In re Barbara Sherry SACKS, Debtor.
    Bankruptcy No. 97-32127-BKC-SHF.
    United States Bankruptcy Court, S.D. Florida.
    Aug. 19, 1997.
    Jeffrey H. Beck, Ruden, McClosky, Smith, Schuster & Russell, Ft. Lauderdale, FL.
    Frederic J. DiSpigna, Boca Raton, FL, for debtor.
    Deborah Menotte, West Palm Beach, FL, trustee.
   ORDER DENYING MOTION FOR EXTENSION OF TIME TO OBJECT TO CLAIM OF EXEMPT PROPERTY

STEVEN H. FRIEDMAN, Bankruptcy Judge.

This matter came before the Court on August 7, 1997, for consideration of the joint motion of the Chapter 7 Trustee and creditor, Kidder, Peabody & Company, Inc. (“Kidder”) for an extension of time to object to the Debtor’s claim of exempt property (the “Joint Motion”). The Debtor objects to the entry of an order extending the time because the order was not entered prior to the deadline for the filing of objections to claimed exemptions. Having considered the motion, the argument of counsel and for the reasons set forth below, the Court denies the Joint Motion.

The Debtor filed her chapter 7 petition on April 30,1997. The Debtor’s first meeting of creditors was held on June 18, 1997. Pursuant to Federal Rule of Bankruptcy Procedure 4003(b) objections to the claimed exemptions must be filed within 30 days of the date of the first meeting of creditors. The Joint Motion was filed on July 16, 1997. The Debtor contends that pursuant to Federal Rule of Bankruptcy Procedure 4003(b), even if a motion is filed within the time period, the Court is without jurisdiction to grant an extension of time to object to exemptions after the deadline has run.

Federal Rule of Bankruptcy Procedure 4003(b) provides—

The trustee or any creditor may file objections to the list of property claimed as exempt within 30 days after the conclusion of the meeting of creditors held pursuant to Rule 2003(a) or the filing of any amendment to the list or supplemental schedules unless, within such period, further time is granted by the court. Copies of the objections shall be delivered or mailed to the trustee and to the person filing the list and the attorney for such persons, (emphasis added)

The dispute in this instance is whether Rule 4003(b) means what it says. The Tenth Circuit in In re Brayshaw, 912 F.2d 1255 (10th Cir.1990), found that Rule 4003(b) is “quite clear on [it’s] face ... that a bankruptcy court can extend the period for objections to exemptions only by acting within the original time period.” Judge Killian, in In re Williams, 124 B.R. 864 (Bankr.N.D.Fla.1991), rejected Brayshaw and found that an order did not have to be entered within the time period, but that a trustee must file a motion for an extension of time within the 30 day period. Since Williams, the Fifth and Sixth Circuits have agreed with Brayshaw and have determined that the Rule is unambiguous and “can only be read to require that an interested party must file a motion for an extension within the prescribed thirty-day period and the court must rule on that motion with the same thirty-day period.” In re Laurain, 113 F.3d 595, 597 (6th Cir.1997).

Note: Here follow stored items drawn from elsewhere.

DFT results

[r²SCAN+rVV10] Cs₃Rb₃Se₂S₄ (P-62m): volume per atom = 37.9 Å³ per atom
[HSE06+D3] La₂CdSe₄ (I-42d): ΔHf = -1.83 eV atom⁻¹
[PBE0] K₄MoO₄(SO₄) (F222): bandgap calculated with the PBE0 hybrid functional = 6.26 eV
[vdW-DF-cx] LuHO (P4/nmm): calculated Eg = 1.73 eV
[DD-r²SCANH with spin-orbit coupling] LiRaSF (P4/nmm): DD-r²SCANH Eg(min. direct) − Eg(fundamental) = 0.00 eV
[r²SCAN+U] LiFeO3 (Fddd): ΔHf = -1.40 eV atom⁻¹
[DD-r²SCANH] monticellite (CaMgSiO₄) (Pnma): calculated Eg = 8.66 eV
[PBE] NaB₃O₅ (Fdd2): calculated minimum direct band gap = 4.58 eV
[PBE] NaAlI4 (P-42c): ΔHf = -0.90 eV atom⁻¹
[r2SCAN] TaMoC (P21/c): volume per atom = 13.1 Å³ per atom
[r²SCAN+U] La₆GaBr₇ (Fm-3m): volume per atom = 33.6 Å³ per atom
[HSE06] CoMnO₂ (P2₁/c): calculated minimum direct band gap = 2.10 eV, theoretical density = 4.60 g cm⁻³, energy relative to competing phases = 30 meV per atom
[r2SCAN] Rb6SrS4 (P63mc): ΔHf = -1.42 eV atom⁻¹
[r2SCAN] α-quartz GeO₂ (P3₁21), ISPIN = 1: theoretical density = 4.26 g cm⁻³, cohesion energy = 4.95 eV atom⁻¹ [experiment: GeO2 (hexagonal, P3121): cohesive energy = 4.9094 eV per atom (0 K); GeO2 (α-quartz type, P3121): density = 4.2797 g/cm³ (299 K, X-ray density)]
[PBE] K₂MgTiSe₄ (Fddd): calculated Eg = 1.61 eV
[r2SCAN] AgScS₂ (R3m), ISPIN = 1: volume per atom = 21.4 Å³ per atom
[PBE] Ta₃C₂S₂ (P-3m1), ISPIN = 1: theoretical density = 9.05 g cm⁻³, cohesion energy = 7.42 eV atom⁻¹, D(EF) = 0.40 per eV per atom
[r2SCAN] KAgY₂Se₄ (Imma): volume per atom = 26.5 Å³ per atom
[r²SCAN+U+rVV10] Tl₃MnBr₅ (C2/c): ΔHf = -1.03 eV atom⁻¹
[r2SCAN] Fe2CrVO6 (R3): ΔHf = -2.11 eV atom⁻¹
[PBE] CsKTe₃ (Pmmm): volume per atom = 42.3 Å³ per atom
[r²SCAN+rVV10] Cs2Mn4SnSb2 (I4/mmm): ΔHf = -0.33 eV atom⁻¹
[r2SCAN] K₃MnO₄ (I-42m): largest site-resolved magnetic moment = 1.47 μB, μ0M = 0.00 T, energy gain of the FM state over the most stable alternative spin configuration = -1 meV per magnetic atom
[r2SCAN] ScReZn (R3m): magnetization M = 0.00 μB per atom
[PBE] GaPO4 (Pc): volume per atom = 15.4 Å³ per atom [experiment: GaPO4 (P3121): volume = 12.60 Å³/atom (173 K, diffraction)]
[r2SCAN] CaY₂Be₃Si₃ (P-62m): ΔHf = -0.59 eV atom⁻¹
[r2SCAN] MgPt₂Bi (Fm-3m): ΔHf = -0.38 eV atom⁻¹
[PBE] C15 YIr₂: shear elastic modulus = 88.2 GPa, tensile modulus = 230 GPa
[r2SCAN] AgPdF6 (P-1): magnetization M = 0.00 μB per atom
[r2SCAN] RbNaLi₂O₂ (P4/nmm): volume per atom = 13.1 Å³ per atom
[PBEsol] PbV₂O₅ (Pmmn): frontier d-band width = 1.12 eV, dominant hopping parameter t for the frontier d bands = 0.177 eV, dimensionality of the strong-hopping network = 0.00, energy spread of the frontier d-orbital levels = 0.00 eV
[r²SCAN+rVV10] Zn₄N₂ICl (Pmn2₁): theoretical density = 5.14 g cm⁻³, energy relative to competing phases = 6 meV per atom, cohesion energy = 2.90 eV atom⁻¹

Before the Debtor contested the authority of this Court to enter an order after the 30 day period, it was the practice of this Court to grant such requests outside the 30 day period. However, in light of the fact that three Circuit Courts have determined that orders granting extensions of time must be entered within the time period, the Court determines it is without authority to grant an extension of time after the 30 day period has run.

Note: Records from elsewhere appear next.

crystal & symmetry & case & theory & remark & result \\
\hline
amorphous InGaZnO_x (In/Ga/Zn molar ratio 2/3/1) & - & O atom (neighbours Ga at 1.86 Å (which has 4 O), Ga at 1.91 Å (4 O), Ga at 1.94 Å (3 O); 2.65 Å from the defect) at an O vacancy (charge +1; the missing O was bonded to 2 In and 1 Ga; nearest metals Ga at 1.8 Å, In at 2.5 Å, In at 2.5 Å, Zn at 2.9 Å and Ga at 3.0 Å) & DFT (r2SCAN) & a learned potential made the glass; it may ionize in a larger cell; this form is never the stable one in HSE06 & local s spin magnetization inside the PAW sphere 0.008 electrons; p spin population ρp inside the atom's PAW sphere 0.039 electrons \\
monoclinic hafnium dioxide & P21/c, #14 & O vacancy (V_O), charge +1, spin 1/2, on the O site with 3 Hf at a mean 2.08 Å, about C1 symmetry, nucleus: Hf with 6 O at 2.03 to 2.22 Å, with the most spin & hybrid DFT (HSE06) & hardly checked against measurements for such a metal; the orbital term is left out, and may be large; the isotropic part lacks core polarization & smallest-magnitude principal value of the ¹⁷⁷Hf hyperfine tensor 128 MHz; principal component of A(¹⁷⁷Hf) with the second-largest magnitude 132 MHz; ¹⁷⁷Hf principal hyperfine coupling constant (largest in magnitude) 167 MHz \\
polar orthorhombic (Pca21) HfO2 with Mg on 3.12% of the cation sites and compensating vacancies on 1.56% of the O sites & - & (111) film at -1% biaxial strain, one quasi-random Hf31MgO63 cell, uniform polarization reversal with the polar and spacer layers swapping roles & HSE06 on r²SCAN+rVV10 geometries & another path to the same state is lower & theoretical energy gap (at the transition state) 5.68 eV \\
C & Fd-3m & Au on C's site, charge -1, 2 unpaired electrons & r²SCAN + T-matrix & not checked against measurements; leaves out scattering by the defect's spin or reorientation; rough, as its spin state depends on the k-points & phonon frequency at the scattering resonance 3.2 THz \\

First-principles data

* VW2Mo (Fm-3m): r²SCAN interband ε2 (3 eV) 23, interband ε2 (5 eV) 22
* Pt₄B (I4₁/amd): r²SCAN interband ε2 (0.5 eV) 103, interband ε2 (0.75 eV) 61, interband ε2 (1 eV) 33, interband ε2 (1.25 eV) 23, interband ε2 (1.5 eV) 20, interband ε2 (2 eV) 15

The Court agrees that this interpretation at times may place a substantial burden upon trustees and creditors and upon the Court due to the workload of the Court, and in instances when judges may be on vacation. But, as noted by the Tenth Circuit, quoting a Seventh Circuit opinion regarding Federal Rule of Criminal Procedure 35, “if there should be no limit on the time within which the judge can act ... the rule ought to be rewritten by those who have the authority to do so; the courts of appeals [or bankruptcy courts] do not.” In re Laurain, 113 F.3d at 600, quoting United States v. Kajevic, 711 F.2d 767, 771 (7th Cir.1983). Accordingly, it is

ORDERED that the joint motion for an extension of time to object to the Debtor’s claim of exemptions is denied.